→ YOUR GOAL:
Below are some entries. Repeat exactly the lines from the one with "H interstitial, 32-atom" through the one with "2b) 0.83 MHz", and only those.

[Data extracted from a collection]

□ □ □ □

| crystal | symmetry | expt. | functional | remark | theoretical electronic band gap [eV] |
|---|---|---|---|---|---|
| Tl2HgCl2F2 | I4/mmm | - | DFT-HSE06 | - | 2.98 |
| Cu₂NiSn | #123 | - | DFT-HSE06 | - | 0.00 |
| Zn₂Ni₃O₈ | #186 | - | DFT-HSE06 | - | 1.84 |
| β-B2O3 | Cmc21 | B2O3 (amorphous): optical gap = 7.2 eV (UV absorption edge) | GW (G₀W₀@r2SCAN) | - | 12.09 |
| BiRh₃O₆ | #65 | - | DFT-HSE06 | - | 0.00 |
| Cd₅ZnBr₁₂ | #12 | - | DFT-HSE06 | - | 4.10 |
| CuI | P4/nmm | CuI (sphalerite, F-43m): band gap = 2.95 eV (298 K, direct) | r2SCAN+rVV10 | - | 2.01 |
| tetragonal YOF | #129 | YOF (R-3m): band gap = 7.2 eV (powder) | GW (G₀W₀@r2SCAN) | - | 7.35 |
| NaLa₂USe₆ | #146 | - | DFT-HSE06 | - | 2.34 |
| CoRu₄Ir | #38 | - | DFT-r2SCAN | - | 0.00 |
| FrNiI₃ | #194 | - | DFT-HSE06 | - | 2.63 |
| C4H6CuO6 | P21/c | - | DFT-HSE06 | - | 4.38 |
| YSc2GaO | P4/mmm | - | DFT-r2SCAN | - | 0.00 |
| Li2Ca2US6 | C2/m | - | DFT-HSE06 | - | 2.37 |
| Rb₃Pm₂DyTe₆ | #12 | - | DFT-HSE06 | 4f levels left out | 1.91 |
| Cu₅O₄(PO₄)₂ | #2 | - | DFT-HSE06 | - | 1.71 |
| YCu₂Te₃ | #12 | - | DFT-HSE06 | - | 0.00 |
| SrY₄Se₅ | #12 | - | DFT-HSE06 | - | 0.00 |
| Y6GeTe2Se3 | C2/m | - | DFT-HSE06 | - | 0.00 |
| CsKCuBr₄ | #11 | - | r2SCAN+U+rVV10 | - | 0.59 |
| C₁₀H₁₃ClN₆O₃ | #2 | - | DFT-HSE06 | - | 4.18 |
| Ba2WF8 | C2/m | - | DFT-HSE06 | - | 2.04 |
| GeP | #164 | GeP (C2/m): band gap = 0.9 eV | DFT-HSE06 | - | 0.00 |
| Cs₂PbCd₂S₄ | #12 | - | DFT-HSE06 | - | 2.59 |
| tetragonal Heusler Rh₂FeSn | - | - | DFT-r2SCAN | - | 0.00 |
| Tm₃GaO₆ | #36 | - | DFT-HSE06 | 4f levels left out | 5.34 |
| CsTmZnSe3 | Cmcm | - | GW (G₀W₀@r2SCAN) | 4f levels left out | 3.87 |
| CsBa(BH₄)₃ | #18 | - | DFT-HSE06 | - | 7.29 |
| KBaI₃ | #63 | - | DFT-HSE06 | - | 4.47 |
| C15H11F2NO | P-1 | - | r2SCAN+rVV10 | - | 2.48 |
| Rb₂VO₃ | #63 | - | DFT-HSE06 | - | 3.47 |
| CeRuGeH₂ | #63 | - | DFT-HSE06 | - | 0.00 |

{"formula": "hexagonal BiPTi₂", "sg": "P6₃/mmc, #194", "case": "P_Bi⁰ defect, 32-atom cell, from the pure elements", "xc": "LDA", "remark": "doubtful: it includes the strain energy of another functional's geometry", "E_form [eV]": -0.51}
{"formula": "Sr6AgIn", "sg": "C2/m", "case": "neutral Sr vacancy (13-fold site), 32-atom cell, from the pure elements", "xc": "MACE-MPA-0 (machine-learned potential)", "E_form [eV]": 1.22}
{"formula": "LaScGa2", "sg": "Fm-3m", "case": "neutral H interstitial, 32-atom cell, from the pure elements", "xc": "r2SCAN", "remark": "doubtful", "E_form [eV]": 0.14}
{"formula": "tetragonal CrMnSi₂Y", "sg": "I4̄m2, #119", "case": "Cᵢ⁰ defect, 25-atom cell, from the pure elements", "xc": "r2SCAN+rVV10", "E_form [eV]": 1.27}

Re4S5SeTe2 (P3m1), at 2 GPa; PBE+D3(BJ) (remark: doubtful: a label or description may not fit the structure that was computed); mean distance from the Re site to its first shell of neighbours 2.401 Å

Crystal	Symmetry	System	Functional	Remark	Result
wurtzite GaN	-	Fe replacing Ga complexed with a N vacancy, charge +2, spin 2, about Cs symmetry, nucleus: N with 3 Ga at 1.92 to 1.96 Å and 1 Fe at 1.93 Å, 1.93 Å from the atom with the most spin	r2SCAN on HSE06 geometries	in a test radical the isotropic part was over 25% off the all-electron value	isotropic ¹⁴N hyperfine coupling a 5.09 MHz; axial ¹⁴N hyperfine coupling b (A∥ = a + 2b) 0.83 MHz
β-Si3N4	P63/m	B on Si's site next to a vacancy of N, charge -1, spin 1/2, on the N site with 3 Si at a mean 1.73 Å, about Cs symmetry, nucleus: N with 3 Si at 1.70 to 1.83 Å, 1.83 Å from the atom with the most spin	PBEsol on HSE06 geometries	this charge is never the stable one	isotropic ¹⁴N hyperfine coupling a 54.1 MHz; axial ¹⁴N hyperfine coupling b (A∥ = a + 2b) 2.85 MHz; quadrupole coupling eQVzz/h of ¹⁴N -2.17 MHz; net spin on the atom (in its Voronoi cell) 0.083 electrons
wurtzite AlN	P63mc, No. 186	Al vacancy complexed with the H interstitial, charge +1, spin 3/2, about Cs symmetry, nucleus: N with 4 Al at 1.89 Å, 2.88 Å from the atom with the most spin, mean of 2 alike	r2SCAN on HSE06 geometries	a state with opposed spins is lower; the ground state is unsure; in a test radical the isotropic part was over 25% off the all-electron value	isotropic ¹⁴N hyperfine coupling a 1.57 MHz; axial ¹⁴N hyperfine coupling b (A∥ = a + 2b) 0.98 MHz
Si2N2O	Cmc21, No. 36	C replacing N complexed with C replacing N, charge +1, spin 1/2, about C1 symmetry, nucleus: N with 3 Si at 1.70 to 1.73 Å, 2.91 Å from the atom with the most spin	HSE06	this charge is never the stable one	isotropic ¹⁴N hyperfine coupling a 0.66 MHz; axial ¹⁴N hyperfine coupling b (A∥ = a + 2b) 1.20 MHz; quadrupole coupling eQVzz/h of ¹⁴N -1.99 MHz; field-gradient asymmetry η 0.12; net spin on the atom (in its Voronoi cell) 0.021 electrons; net s spin on the atom (in its PAW sphere) 0.001 electrons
Simulation summary

Formula & Symmetry & Method & Result \\
\hline
orthorhombic Y2ZrNiCu2Al3 & Amm2, No. 38 & r²SCAN & stiffness coefficient c44 52.4 GPa; stiffness coefficient c55 63.4 GPa; stiffness coefficient c66 80.3 GPa \\
ScMg2Pd2Zn2 & C2/m & r²SCAN & stiffness coefficient c11 161 GPa; stiffness coefficient c12 66.0 GPa; stiffness coefficient c13 42.8 GPa; stiffness coefficient c22 162 GPa; stiffness coefficient c23 43.7 GPa; stiffness coefficient c33 154 GPa \\
SrCa2Pd & Cmcm & r²SCAN & stiffness coefficient c44 10.4 GPa; stiffness coefficient c55 18.9 GPa; stiffness coefficient c66 17.4 GPa \\
monoclinic C10H8CoN14 & C2/c, No. 15 & r2SCAN+rVV10 & stiffness coefficient c11 23.6 GPa; stiffness coefficient c12 17.6 GPa; stiffness coefficient c13 20.5 GPa; stiffness coefficient c22 55.5 GPa; stiffness coefficient c23 25.0 GPa; stiffness coefficient c33 29.9 GPa \\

Crystal  Symmetry  System  Functional  Atomic volume [A^3/atom]
TiNbSi4  No. 22  uniaxially strained by -3.6% along [010]  r2SCAN  13.9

□ □ □ □

→ OUTPUT:
{"formula": "LaScGa2", "sg": "Fm-3m", "case": "neutral H interstitial, 32-atom cell, from the pure elements", "xc": "r2SCAN", "remark": "doubtful", "E_form [eV]": 0.14}
{"formula": "tetragonal CrMnSi₂Y", "sg": "I4̄m2, #119", "case": "Cᵢ⁰ defect, 25-atom cell, from the pure elements", "xc": "r2SCAN+rVV10", "E_form [eV]": 1.27}

Re4S5SeTe2 (P3m1), at 2 GPa; PBE+D3(BJ) (remark: doubtful: a label or description may not fit the structure that was computed); mean distance from the Re site to its first shell of neighbours 2.401 Å

Crystal	Symmetry	System	Functional	Remark	Result
wurtzite GaN	-	Fe replacing Ga complexed with a N vacancy, charge +2, spin 2, about Cs symmetry, nucleus: N with 3 Ga at 1.92 to 1.96 Å and 1 Fe at 1.93 Å, 1.93 Å from the atom with the most spin	r2SCAN on HSE06 geometries	in a test radical the isotropic part was over 25% off the all-electron value	isotropic ¹⁴N hyperfine coupling a 5.09 MHz; axial ¹⁴N hyperfine coupling b (A∥ = a + 2b) 0.83 MHz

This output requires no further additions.